Anthony Gormley: Can’t figure it out?
Bexhill’s De La Warr Pavilion is a beautiful building, enhanced by its position on the shore and its sharp, simple lines. Inside it’s bright and clean, on the roof, however, is an installation by Gormley that doesn’t, in my opinion, enhance the experience.
Am I alone in thinking that we’ve had enough of these cast metal figures from Gormley? What more is there to do or say with the technique? In this case we have sixty figures in twelve basic poses lying on the roof. At first they look as though they’ve been placed at random. However, they have actually been placed on the metal crossbeams of this Grade 1 listed building. Built in 1935, from a welded steel frame, the heavy solid figures had to be carefully laid onto the metal girders to prevent the roof from collapsing. Now there’s something odd about an aesthetic spectacle driven by the necessity of a building’s internal structure. It's a matter of convenience not art.

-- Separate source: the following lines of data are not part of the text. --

Predictions of a model fitted to DFT for possibly hypothetical materials:

formula	theory	remark	W_sep [J/m²]
Au(001)/BaSO₄(001)	ML-r2SCAN+rVV10	this method failed a lab check	0.4
RuAl(110)/NiGe(210)	ML-r2SCAN+rVV10	this method failed a lab check	3.0
K(110)/TiO2-terminated BaTiO₃(001)	ML-r2SCAN+rVV10	this method failed a lab check	1.2
Be(0001) on Ca-ended CaSnO3(010) (orthorhombic perovskite structure)	ML-r2SCAN+rVV10	this method failed a lab check	1.1
Ca(111)/corundum-structured Al₂O₃(011̄2)	ML-r2SCAN+rVV10	this method failed a lab check	1.5
Pt3Sn(111) on TiSi2(010) (C49 structure)	ML-r2SCAN+rVV10	this method failed a lab check	3.4
Ru(0001)/BaF₂(110)	ML-r2SCAN+rVV10	this method failed a lab check	0.5
Cr(110)/Zr-terminated ZrB₂(0001)	ML-r2SCAN+rVV10	this method failed a lab check	4.3
Mo(110)/RuO₂(100)	ML-r2SCAN+rVV10	this method failed a lab check	4.5
La(111)/TaN-terminated ε-TaN-structured TaN(112̄1)	ML-r2SCAN+rVV10	this method failed a lab check	2.8
Mo(110) on BaO-ended BaSnO3(001) (cubic perovskite structure)	ML-r2SCAN+rVV10	this method failed a lab check	1.0
Be(0001)/MoO₂(1̄01)	ML-r2SCAN+rVV10	this method failed a lab check	1.8
Au(111)/MgWO₄(010)	ML-r2SCAN+rVV10	this method failed a lab check	0.5
Pd(001) on NiSi(011) (MnP structure)	ML-r2SCAN+rVV10	this method failed a lab check	4.2
Rh(001)/LiYF₄(112)	ML-r2SCAN+rVV10	this method failed a lab check	0.6
Hf(0001)/SrMoO₄(112)	ML-r2SCAN+rVV10	this method failed a lab check	2.5
Ca(001)/Sr-terminated SrHfO₃(101)	ML-r2SCAN+rVV10	this method failed a lab check	1.0
W(110)/corundum-structured Ga₂O₃(011̄2)	ML-r2SCAN+rVV10	this method failed a lab check	2.5
La(111)/Hf-terminated SrHfO₃(010)	ML-r2SCAN+rVV10	this method failed a lab check	1.8
Pt₃Sn(111)/MoB₂(101̄4)	ML-r2SCAN+rVV10	this method failed a lab check	3.3
Pt(111)/BeAl₂O₄(100)	ML-r2SCAN+rVV10	this method failed a lab check	1.6
Cr(110)/Pb-terminated PbTiO₃(100)	ML-r2SCAN+rVV10	this method failed a lab check	1.3
Ir(001) on S-ended Ti2SC(0001) (211 MAX structure)	ML-r2SCAN+rVV10	this method failed a lab check	2.8
Cd(0001)/Sr-terminated SrHfO₃(010)	ML-r2SCAN+rVV10	this method failed a lab check	0.7
Y(0001) on PbF2(111) (fluorite structure)	ML-r2SCAN+rVV10	this method failed a lab check	2.7
NiAl(110)/Sr-terminated SrVO₃(001)	ML-r2SCAN+rVV10	this method failed a lab check	1.1
Ga(010)/Si-terminated RuSi(111)	ML-r2SCAN+rVV10	this method failed a lab check	2.3
Na(110)/Ti-terminated Ti₅Si₃(0001)	ML-r2SCAN+rVV10	this method failed a lab check	1.1
CoAl(110)/HfSi₂(101)	ML-r2SCAN+rVV10	this method failed a lab check	3.3
Pb(001)/PtSi(111)	ML-r2SCAN+rVV10	this method failed a lab check	1.4
Ni(111)/SrF₂(110)	ML-r2SCAN+rVV10	this method failed a lab check	0.5
Sn(100)/TaSi₂(0001)	ML-r2SCAN+rVV10	this method failed a lab check	2.0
Estimates, from a fitted model

Mg3Si2Te6 sample notes — ML-estimated coefficient of thermal conductivity should be 1.6 W/(m K).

GaAg3S3 in P21/c, point defect H_i | ML-HSE06 (remark: further charges may be stable) | ε(+1/0) − Ev: 1.5 eV
Sb2Te3(0001) on a Si(100) substrate | ML-r2SCAN+rVV10 with HSE06 band edges | valence band offset ΔEv (positive if lower in Si): 0.4 eV
NbAlO4 in C2/m, point defect F_O | ML-r2SCAN with HSE06 band edges (remark: further charges may be stable) | ε(+1/0) − Ev: 4.1 eV
Bi in R-3m, dilute Mn solute | ML-r2SCAN+rVV10 | solution energy E_sol (elemental solute reference): 1.0 eV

compound	space group	case	theory	remark	result
V2O5	C2/m	Rh on V's site	an ML model of the study of a defect (r2SCAN+rVV10, against HSE06's band edges)	further charges may be stable	formation energy of the defect with the Fermi level at mid-gap, under growth conditions that favour it 2.31 eV
monoclinic As2 Mg2 O7	P21/c	vacant arsenic site, under the most favorable growth conditions for the defect	ML-r2SCAN with HSE06 band edges	further charges may be stable	energy of defect formation with the Fermi level at the gap centre 6.59 eV
cubic As1 Ir1 S1	P213	hydrogen at an interstitial site	an ML model of the study of a defect (r2SCAN+rVV10, against HSE06's band edges)	further charges may be stable	formation energy of the defect with the Fermi level at mid-gap, under growth conditions that favour it 1.89 eV
tetragonal Al4 Se4 Sn1	I-4	hydrogen at an interstitial site	an ML model of the study of a defect (r2SCAN+rVV10, against HSE06's band edges)	further charges may be stable	formation energy of the defect with the Fermi level at mid-gap, under growth conditions that favour it 1.38 eV
monoclinic O3 P1 Sr1	P21/c	vacant phosphorus site, under the most favorable growth conditions for the defect	ML-r2SCAN with HSE06 band edges	further charges may be stable	energy of defect formation with the Fermi level at the gap centre 3.97 eV
monoclinic Ag2 Cd1 S2 Se2 Sn1	C2	palladium at an interstitial site	an ML model of the study of a defect (r2SCAN+rVV10, against HSE06's band edges)	further charges may be stable	formation energy of the defect with the Fermi level at mid-gap, under growth conditions that favour it 1.44 eV
B4SnSe7	Pc	interstitial Se, in the growth that favours it most	ML-r2SCAN with HSE06 band edges	further charges may be stable	energy of defect formation with the Fermi level at the gap centre 2.67 eV
monoclinic Ga1 Nb1 O10 W2	Cc	oxygen self-interstitial, under the most favorable growth conditions for the defect	ML-r2SCAN with HSE06 band edges	further charges may be stable	energy of defect formation with the Fermi level at the gap centre 2.46 eV
tetragonal Cd2 Se1 Te1	P-4m2	bismuth on the selenium site	an ML model of the study of a defect (r2SCAN+rVV10, against HSE06's band edges)	further charges may be stable	formation energy of the defect with the Fermi level at mid-gap, under growth conditions that favour it 1.17 eV
wurtz-stannite Cu2HgSiS4	-	antimony on the silicon site, under the most favorable growth conditions for the defect	ML-r2SCAN with HSE06 band edges	further charges may be stable	energy of defect formation with the Fermi level at the gap centre 1.23 eV
kesterite Ag2ZnSiSe4	-	hydrogen at an interstitial site, under the most favorable growth conditions for the defect	ML-r2SCAN with HSE06 band edges	further charges may be stable	energy of defect formation with the Fermi level at the gap centre 1.62 eV
chalcopyrite InGaSb2	-	gallium-on-indium antisite, under the most favorable growth conditions for the defect	ML-r2SCAN+rVV10 with HSE06 band edges	further charges may be stable	energy of defect formation with the Fermi level at the gap centre 0.02 eV
hexagonal Cu1 Ge1 La3 Se7	P63	antimony on the germanium site, under the most favorable growth conditions for the defect	ML-r2SCAN+rVV10 with HSE06 band edges	further charges may be stable	energy of defect formation with the Fermi level at the gap centre 0.70 eV
monoclinic As1 Mg1 P1 Si1	Cc	silicon-on-magnesium antisite, under the most favorable growth conditions for the defect	ML-r2SCAN with HSE06 band edges	further charges may be stable	energy of defect formation with the Fermi level at the gap centre 1.28 eV
monoclinic Ga1 La2 N3	C2/c	hydrogen at an interstitial site, under the most favorable growth conditions for the defect	ML-r2SCAN with HSE06 band edges	further charges may be stable	energy of defect formation with the Fermi level at the gap centre 0.57 eV
Ge(TeO3)2	P21/c	F on O's site, in the growth that favours it most	ML-r2SCAN with HSE06 band edges	further charges may be stable	energy of defect formation with the Fermi level at the gap centre 0.69 eV
monoclinic Ge1 Te4 V2	P21/c	nitrogen on the tellurium site, under the most favorable growth conditions for the defect	ML-r2SCAN+rVV10 with HSE06 band edges	further charges may be stable	energy of defect formation with the Fermi level at the gap centre 2.66 eV
cubic Cd1 Se1	F-43m	arsenic on the selenium site, under the most favorable growth conditions for the defect	ML-r2SCAN+rVV10 with HSE06 band edges	further charges may be stable	energy of defect formation with the Fermi level at the gap centre 0.95 eV
LiTaO3	R3m	Ti on Ta's site, in the growth that favours it most	ML-r2SCAN with HSE06 band edges	further charges may be stable	energy of defect formation with the Fermi level at the gap centre 0.21 eV
rhombohedral In1 S6 Sc1 Y2	R3	yttrium-on-scandium antisite, under the most favorable growth conditions for the defect	ML-r2SCAN with HSE06 band edges	further charges may be stable	energy of defect formation with the Fermi level at the gap centre 0.00 eV
monoclinic Ba1 S6 Sb2	C2/c	vacant barium site, under the most favorable growth conditions for the defect	ML-r2SCAN with HSE06 band edges	further charges may be stable	energy of defect formation with the Fermi level at the gap centre 0.79 eV
cubic B1 P1	F-43m	beryllium on the boron site	an ML model of the study of a defect (r2SCAN, against HSE06's band edges)	further charges may be stable	formation energy of the defect with the Fermi level at mid-gap, under growth conditions that favour it 0.77 eV
rhombohedral C1 Cu1 N1 S1	R3m	hydrogen at an interstitial site	an ML model of the study of a defect (r2SCAN, against HSE06's band edges, with one trapped carrier's self-interaction removed)	further charges may be stable	formation energy of the defect with the Fermi level at mid-gap, under growth conditions that favour it 0.76 eV
orthorhombic In2 Lu1 Sb3 Se9	Pnma	antimony-on-selenium antisite, under the most favorable growth conditions for the defect	ML-r2SCAN with HSE06 band edges	further charges may be stable	energy of defect formation with the Fermi level at the gap centre 1.00 eV
rhombohedral Bi3 K3 S8 U1	R-3m	cobalt at an interstitial site	an ML model of the study of a defect (r2SCAN+rVV10, against HSE06's band edges)	further charges may be stable	formation energy of the defect with the Fermi level at mid-gap, under growth conditions that favour it 1.24 eV
La2SnS5	Pbam	Ba on Sn's site, in the growth that favours it most	ML-r2SCAN with HSE06 band edges	further charges may be stable	energy of defect formation with the Fermi level at the gap centre 2.47 eV
Cu2CdGeSeS3	Cm	interstitial Pd	an ML model of the study of a defect (r2SCAN, against HSE06's band edges)	further charges may be stable	formation energy of the defect with the Fermi level at mid-gap, under growth conditions that favour it 1.92 eV
monoclinic Al2 Cs1 Ga1 In1 Sb7	Cc	gallium-on-aluminum antisite, under the most favorable growth conditions for the defect	ML-r2SCAN+rVV10 with HSE06 band edges	further charges may be stable	energy of defect formation with the Fermi level at the gap centre -0.04 eV
rhombohedral As1 In2 P1	R3m	phosphorus-on-arsenic antisite, under the most favorable growth conditions for the defect	ML-r2SCAN+rVV10 with HSE06 band edges	further charges may be stable	energy of defect formation with the Fermi level at the gap centre -0.02 eV
orthorhombic O7 Ta2 Ti1	Pnna	vacant titanium site, under the most favorable growth conditions for the defect	ML-r2SCAN with HSE06 band edges	further charges may be stable	energy of defect formation with the Fermi level at the gap centre 4.83 eV
monoclinic S1 Se2 Zn3	Cc	vacant selenium site, under the most favorable growth conditions for the defect	ML-r2SCAN+rVV10 with HSE06 band edges	further charges may be stable	energy of defect formation with the Fermi level at the gap centre 2.14 eV
hexagonal Mg1 Te1	P63/mmc	fluorine on the tellurium site, under the most favorable growth conditions for the defect	ML-r2SCAN+rVV10 with HSE06 band edges	further charges may be stable	energy of defect formation with the Fermi level at the gap centre 0.86 eV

The figures are fine but the artist’s references to ‘sky burial’ are bogus, as the piece was made for an internal setting, a Viennese railway shed. This is typical of an aesthetic view that says, make of it what you will, art is just a trigger for any old tosh that you want to imagine or verbalise. The view from the roof is stunning, especially on a sunny, windy day from Beachy head along the pebble beach and the turquoise sea. These figures just lie there lifeless, inert and irrelevant. Gormley’s in danger of becoming a one trick pony.
1 Comments:
He has scattered several of these stupid figures in the Water of Leith in Edinburgh. I wouldn't mind if they were individually crafted but they just seem to be big 'toy soldiers'. What's the point?